Most lenders are only really interested in the last 2 years of history. If you're in a bad spot just make getting 2 years of clean payments on a couple sources of credit your goal. Get a secured card if you have to. Use it for ordinary daily expenses vs a cash or debit card, and pay it off each month.
If you want to game the system, the most effective way is to file a dispute with the big 3 on Monday, then apply for the loan or whatever on Tuesday. Disputes temporarily knock items off the report, so you can try to work within the lag time of the bureau processing the dispute. This is particularly effective vs Transunion, which is the main reporter for collection agencies and other really bad stuff on reports, and also is a hilariously lazy and incompetent company.
As to your last point I totally agree about that part. But it's getting hard to avoid the shady in banking. I worked for Wells Fargo, and it was very apparent to me that quality control was structured to whitewash not find fraud. So much obvious fraud that met the law and rules came across my desk. I was totally unsurprised by the 2008 crash as well as the story about Wells Fargo branch managers opening second accounts for customers with forged permission.
The whole credit reporting industry needs severe reform, but it's not even a visible issue on capital hill.
> They have obscenely low limits which adversely affects your credit score as relatively small purchases can end up using a substantial portion of the available credit. Balance vs total credit (available credit) is a very important factor in calculating scores and credit worthiness.
I mean yes but if you have other credit cards that aren't maxed out, it should not make a huge overall difference compared to if you put that same amount on another card; while one card having a high balance load has an impact, the overall load on your credit is the bigger store factor.
> The interest rates are extremely high even when compared to most other major CCs from the usual suspects. All of these merchants don't push these things because they're doing you a favor - they likely have agreements in place with the issuing bank to get kickbacks on interest.
They get kickbacks, and the high interest rates help cover some of the cost of store CC customers that use promotional financing but consistently pay the item off before interest gets added.
> They have obscenely low limits which adversely affects your credit score as relatively small purchases can end up using a substantial portion of the available credit. Balance vs total credit (available credit) is a very important factor in calculating scores and credit worthiness.
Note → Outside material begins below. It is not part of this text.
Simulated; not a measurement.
{"formula": "HfAu", "space_group": "P4/nmm", "property": "relaxed structure and ground state", "method": {"name": "LAK", "program": "VASP 6.6.1", "in_general": "The crystal is relaxed with density functional theory in VASP, a plane-wave PAW code, using LAK, a meta-GGA functional, with spin. DFT starts from a learned potential's guess (PET-MAD or PET-OMat) where that lies near the starting structure, and from the starting structure too where the guess goes far. A few collinear magnetic orders are tried wherever a moment survives, and the relaxation keeps the starting symmetry unless such an order lowers it. All this is at 0 K, for perfectly ordered crystals, without zero-point energy, spin–orbit coupling, a Hubbard U or long-range dispersion forces. VASP gives the energies, forces and stresses, and our own optimiser moves the atoms and the cell, with the stress corrected for the finite cutoff."}, "values": {"volume_Å3_per_atom": 20.12, "density_g_per_cm3": 15.49, "formation_energy_eV_per_atom": -0.515, "band_gap_eV": 0.0, "magnetic_order": "none"}, "structure": {"origin_choice": 2, "cell": {"a": 3.53, "c": 6.459}, "sites": [["Hf", "2c", 0.25, 0.25, 0.1476], ["Au", "2c", 0.25, 0.25, 0.6312]], "relaxed_in": "LAK", "starting_structure": "a calculated one from the Materials Project", "before_relaxation": {"space_group": "P4/nmm", "origin_choice": 2, "cell": {"a": 3.484, "c": 6.321}, "sites": [["Hf", "2c", 0.25, 0.25, 0.1484], ["Au", "2c", 0.25, 0.25, 0.6286]]}}, "notes_on_the_results": {"notes": ["Relaxed HfAu: space group P4/nmm, 4 atoms in the primitive cell, 20.12 Å³ per atom, 15.49 g/cm³", "Neighbours: Hf has 6 Au (4 at 2.88, 1 at 3.12 and 1 at 3.34 Å) and 8 Hf (4 at 3.14 and 4 at 3.53 Å). Au has 6 Hf (4 at 2.88, 1 at 3.12 and 1 at 3.34 Å) and 4 Au at 3.02 Å.", "Formation energy: −0.515 eV per atom, from hcp Hf (space group P6_3/mmc) and fcc Au (space group Fm-3m).", "Magnetism: no moments. No lower state came from starting with parallel spins.", "Band gap (LAK): none, so it is a metal. The density of states at the Fermi level, averaged over about 0.1 eV, is 0.46 per eV per atom."]}, "run_times": {"this_calculation": ["VASP, LAK single point, 3 runs (4 atoms, light settings): from 32 s (294 k-points) to 6.8 min (294 k-points, spin-polarised) on 4 vCPUs (AMD EPYC), summing to 9.5 min.", "The learned potential PET-OMat, finite-difference Hessian to precondition DFT's relaxation, 2 runs (4 atoms): 8 to 16 s each on 4 vCPUs (Intel Xeon).", "VASP, LAK relaxation (4 atoms, 294 k-points, 4 steps): 3.0 min on 4 vCPUs (AMD EPYC).", "VASP, LAK relaxation (4 atoms, 1,440 k-points, 3 steps): 3.8 min on 16 vCPUs (AMD EPYC).", "VASP, LAK single point with band energies (4 atoms, 512 k-points, bands at 148 k-points): 4.2 min on 4 vCPUs (AMD EPYC).", "Together these used 2.2 vCPU-hours."]}}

I would say this was my experience with them - having large credit limits elsewhere, I could only get an initial 300 later increased to 1500.
I was stupidly lured in by an initial 25% off a 4-figure purchase and 5 cents on the dollar reward.
Ultimately, I was a responsible pay-off-the-balance customer so one wonders if this wasn't a way of ridding themselves of an unprofitable consumer...
> All of these merchants don't push these things because they're doing you a favor
Generalized, this is good advice. If somebody is shilling something to you, it's not for your own good. Ads aren't PSAs and even many PSAs aren't really PSAs.
They have obscenely low limits which adversely affects your credit score as relatively small purchases can end up using a substantial portion of the available credit. Balance vs total credit (available credit) is a very important factor in calculating scores and credit worthiness.
The interest rates are extremely high even when compared to most other major CCs from the usual suspects. All of these merchants don't push these things because they're doing you a favor - they likely have agreements in place with the issuing bank to get kickbacks on interest.
As you already know most of them are issued through "Comenity Bank" which all signs point to as a bottom feeder and absolute joke. It's not a "real" bank as your experience demonstrates.